Why does quality matter?
For some, it might seem obvious that quality is important. For others, the importance of quality might be less clear. Isn’t it sometimes okay to deliver a project that’s just slightly short of perfect? After all, perfectionism can be a killer when it comes to productivity, as it can often stop things from ever being truly completed.
Well, the answer is that there’s a sweet spot. You don’t need to strive for perfection; you just need to make sure that the end result is good enough that the customer is satisfied. You want your reputation to grow through recommendations and word-of-mouth, and you don’t want to waste labour time returning to previously completed projects to address problems.
How is quality achieved?
Ensuring a quality outcome in construction means going through a few definable stages.

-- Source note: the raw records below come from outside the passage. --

{"compound": "tungsten disilicide (WSi2)", "space_group": "Fm-3m, cubic", "method": "LAK", "remark": "doubtful: it includes the strain energy of another functional's geometry", "energy per atom referenced to the MoSi2-type structure [meV per atom]": 950.1}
compound	symmetry	theory	remark	result
RbAgS	#194	vdW-DF3-opt2	-	direction-averaged hole mass mh (harmonic mean) 0.136 mₑ
Li2Al2Se3Te	#5	DFT (PBEsol)	-	direction-averaged hole mass mh (harmonic mean) 0.527 mₑ; G_VRH 15.81 GPa; Hill Young's modulus EH 41.42 GPa; νH 0.310; isotropic aggregate VP 3.951 km s⁻¹
ScNbO4 (scandium orthoniobate)	#216	AM05	doubtful	direction-averaged hole mass mh (harmonic mean) 1.780 mₑ
Au4S4IBr3	#1	r²SCAN+D3(BJ)	doubtful	direction-averaged hole mass mh (harmonic mean) 1.851 mₑ
BaAg2SnS2Te2	C2	r²SCAN+SOC	-	direction-averaged hole mass mh (harmonic mean) 0.522 mₑ
ZnInAsSe	#160	r²SCAN+D4	-	direction-averaged hole mass mh (harmonic mean) 0.132 mₑ
Al5As3Se3	#25	HSE12s+SOC	-	direction-averaged hole mass mh (harmonic mean) 0.902 mₑ
Li3OI	#221	DFT (r2SCAN)	-	direction-averaged hole mass mh (harmonic mean) 0.964 mₑ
Simulation summary

the RPA on formation and cohesion (on r2SCAN's orbitals) gives PtLa$_{2}$Ge [P2$_{1}$/m] a RPA energy of formation ΔE$_{f}$ of -0.95 eV atom⁻¹.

compound, theory, elastic stiffness c33 [GPa], elastic stiffness c44 [GPa], elastic stiffness c66 [GPa], lab value
α-BFO, r2SCAN+rVV10, 164, 40.0, 52.0, "C44 40 GPa (by acoustic pump-probe spectroscopy, on a single crystal)"
chalcopyrite copper gallium telluride, revPBE, 63.6, 31.3, 31.7, -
Q: What does DFT (r2SCAN) give for Z phase (CrTaN)?
A: The maximum local magnetic moment is 0.89 Bohr magnetons, the magnetisation μ_0M is 0.00 T, the modulus of the electron spin polarization P(E_F) is 0.00 % and the FM stabilisation energy against the most favourable competing order is -10 meV per magnetic atom.

Task: estimate the DFT (r2SCAN) result for FeSi-type RuSi.
Answer: mass per unit volume 8.24 g/cm³, formation energy with respect to competing phases -77 meV atom⁻¹ and cohesive energy (E_coh) 6.14 eV atom⁻¹
In experiments on it, the density is 8.25 g/cm³ (FeSi type).

Q: What does PBEsol+DMFT at 600 K with J = 0.41 eV and a fixed double counting give for cubic Fe2 Nb1 (Fd-3m, #227) (j: 0.41, double counting: fixed, bands: pbesol, kelvin: 600)?
A: The share of the density of states projected onto magnetic ions at the poorer gap edge in dynamical mean-field theory (0 if there is no gap or a wide band sets it) is 0.00 %.

Q: What does DFT (r2SCAN) give for the (3 2 0) facet of wurtzite-derived BeSiN2 (remark: may be polar)?
A: The γ_surf is 2.8 J m-2.

Task: estimate the DFT (r2SCAN) result for Ge2TaO6 (R-3).
Answer: atomic volume 12 Å^3/atom

Q: What does r2SCAN+U give for rhombohedral Mn1 O5 V4 (R-3m, #166)?
A: The atomic volume is 10 Å^3/atom.

Task: estimate the DFT (r2SCAN) result for tetragonal Ca1 Co2 P2 (I4/mmm, #139).
Answer: maximum local magnetic moment 0.74 Bohr magnetons, magnetisation μ_0M 0.23 T, modulus of the electron spin polarization P(E_F) 21 % and FM stabilisation energy against the most favourable competing order 4 meV per magnetic atom
Experiment gives it an ordered moment of 0.32 μB (for Co, by neutron diffraction, on a powder).

Q: What does DFT (r2SCAN) give for monoclinic Cr1 Cu2 Mg2 Na1 O16 V4 (C2/m, #12)?
A: The computed minimum direct band gap is 0.94 eV.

Computed values

Task: estimate the GGA-PBE result for NbLi₂F₆ (P-31m).
Answer: volume 11.4 Å³/atom
As measured, NbLi2F6 (P-31m) has a volume of 10.95 Å³/atom (diffraction).

Q: What does r²SCAN give for Co₂LiAsP (P4/mmm)?
A: The volume is 13.4 Å³/atom.

Task: estimate the r2SCANh result for PtLaAs (P6₃/mmc).
Answer: volume 22.4 Å³/atom

Q: What does HSEsol give for BeB₂S₄ (I-4)?
A: The volume is 13.7 Å³/atom.

Q: What does HSE give for Zn₂CuCa₂As₃ (P6₃/mmc)?
A: The volume is 20.8 Å³/atom.

Task: estimate the r²SCAN result for RhAsS (F-43m).
Answer: volume 17.1 Å³/atom

Q: What does r²SCAN give for ScVAs2Te2 (Imm2)?
A: The volume is 21.8 Å³/atom.

Q: What does GGA-PBE give for LuScAu2 (Fm-3m)?
A: The volume is 21.0 Å³/atom.

Task: estimate the r²SCAN result for CrKPO₄ (Pmn2₁).
Answer: volume 15.1 Å³/atom

Task: estimate the r²SCAN result for barium disilicide (I4₁/amd) (spin-restricted).
Answer: volume 25.8 Å³/atom
Experimentally, BaSi2 (P-3m1) has a volume of 25.20 Å³/atom (diffraction).

Task: estimate the r²SCAN result for PdSb2O6 (P-31m).
Answer: volume 12.3 Å³/atom

Q: What does r2SCAN+rVV10 give for InCu₂NaI₆ (C2/m)?
A: The volume is 32.6 Å³/atom.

It all starts with a coherent, comprehensive plan. This should include the budget and scale of the project, as well as the materials that will be needed to complete it. In many cases, it’s worth investing in superior-quality materials, or bringing in specialised contractors to perform tricky tasks.

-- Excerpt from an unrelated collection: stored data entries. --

First-principles data

| crystal | space group | case | theory | remark | result |
|---|---|---|---|---|---|
| Au8Cu | No. 139 | - | PBEsol | - | electronic density of states near the Fermi level (within about 0.2 eV) 0.263 states/eV per atom |
| CoNi5Cu10 | No. 65 | - | PET-OMat-S (machine-learned potential) | - | compression modulus 165 GPa |
| HfTiGe | No. 189 | (10-10)-oriented surface, d_slab = 18.2 Å | PBEsol | - | surface energy σ 2.46 J/m^2 |
| Ca2Ir2Ni | No. 71 | - | r2SCAN+rVV10 | - | electronic density of states near the Fermi level (within about 0.2 eV) 0.497 states/eV per atom |
| V2Mn3Ru3 | No. 160 | neutral vacancy on the Mn sublattice (v_{Mn}) (next to 1 Mn, 7 Ru and 6 V), 32 atoms per supercell, pure elements as reference | r2SCAN+rVV10 | doubtful | ΔEf 1.93 eV |
| Au3Ag7In2 | No. 156 | neutral vacancy on the In sublattice (V_{In}) (next to 6 Ag and 6 In), supercell of 48 atoms | PBEsol | - | electronic density of states near the Fermi level (within about 0.4 eV) 0.300 states/eV per atom |
| CaAuAgIn | No. 216 | (110)-oriented surface, d_slab = 4.9 Å | optB88-vdW | - | electronic density of states near the Fermi level (within about 0.2 eV) 0.581 states/eV per atom |
| MgCrO3 | No. 148 | (10-11)-oriented surface, d_slab = 8.2 Å | LDA | - | VBM depth below vacuum 4.29 eV |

The materials you use will have a significant impact on the results you eventually end up with. When you understand exactly what a difference they make, you’ll be able to work out where you can make compromises and where you can’t. If you need materials for a building and landscaping project, then this might mean choosing between various fixings, boards and lintels.
If you don’t have the right skillset, then you’ll never end up with the right results, no matter how good your materials are. This means that it’s critical to hire the right workers, and to provide them with the training they need to work to a high standard. You should develop a culture of quality-control, in which senior tradespeople are frequently offering feedback on work done by more junior members of the team.
Of course, there are some tasks which are rarely performed, and require a highly specialised skillset. These might include working with electricity, gas or plastering. In many cases, it makes sense to work with contractors who can bring particular skills to the table.
Having expert staff to hand to keep everything moving is critical. A dedicated project manager will source all of the necessary materials and equipment, and ensure that key milestones are being reached on the way to the final deadline. They’ll help the project to react to setbacks.